Mask not making any difference for time series transformers

I am using transformers for a time series forecasting task. The following is my mask code, and transformer code. I am having a few issues, one of which is that the validation MAE is 0, but during inference the model performs very poorly (I think there may be other problems allowing the model to perform perfectly, but I wanted to start here). I figured it may be due to an improper implementation of the mask. Any help would be greatly appreciated. In order to check my hypothesis, I also set the masks to all 0’s, and nothing changed. Any ideas as to why that would be as well?

mask code:

def mask(dim1: int, dim2: int):

return torch.triu(torch.ones(dim1, dim2) * float('-inf'), diagonal=1)

transformer code:

class Model(nn.Module):

def __init__(self,
             d_model = int,
             heads = int,
             dropout = float,
             dim_feedforward = int,
             stack = int, 

             # [Embedding]
             channel_in = int,
             window_size = int,
             pred_size = int
    super(Model, self).__init__()
    def mask(dim1: int, dim2: int):
        return torch.triu(torch.ones(dim1, dim2) * float('-inf'), diagonal=1)

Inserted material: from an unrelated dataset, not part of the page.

DFT results

HSE06 hybrid DFT predicts that Ti4MoIr3 (I4/mmm, tetragonal) (cell parameters taken from Hf4MoIr3) has a DOS within ~0.2 eV of EF of 0.406 states/eV per atom, a G_Hill of 43.87 GPa, an E_Hill of 115.3 GPa, a second-order elastic constant C11 of 196.9 GPa, a second-order elastic constant C12 of 80.56 GPa and a second-order elastic constant C13 of 34.46 GPa.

    self.embedding = Embedding(channel_in=channel_in, window_size=window_size)

    # [Encoder]
    encoder_layer = nn.TransformerEncoderLayer(d_model=d_model, nhead=heads, dim_feedforward=dim_feedforward, dropout=dropout, activation='gelu',batch_first=True, norm_first=True,)
    self.encoder = nn.TransformerEncoder(encoder_layer=encoder_layer, num_layers=stack, norm=nn.LayerNorm(d_model))
    # [Mask]
    self.tgt_mask = mask(pred_size, pred_size).to(DEVICE)
    self.src_mask = mask(pred_size, window_size).to(DEVICE)

    # [Decoder]
    decoder_layer = nn.TransformerDecoderLayer(d_model=d_model, nhead=heads, dim_feedforward=dim_feedforward, dropout=dropout, activation='gelu', batch_first=True, norm_first=True,)
    self.decoder = nn.TransformerDecoder(decoder_layer=decoder_layer, num_layers=stack, norm=nn.LayerNorm(d_model))

    self.out = nn.Linear(d_model, 1)

def forward(self, x, tgt):
    x = self.embedding(x)
    tgt = self.embedding(tgt)
    memory = self.encoder(x)
    out = self.decoder(tgt, memory, self.tgt_mask, self.src_mask)
    out = self.out(out)


    return out

P.S. I apologize in advance for the wierd formatting. I am new to pytorch forums, and don’t know how to make it so all the code bits are greyed out. If anyone knows how to do that, it may help in future questions.

I still haven’t figured it out completely, but just in case someone has these issues, I figured out that the mask is an additive mask when implemented with torch.transformerdecoder, which means that even though I set the mask to all zeros, it essentially got rid of the whole mask.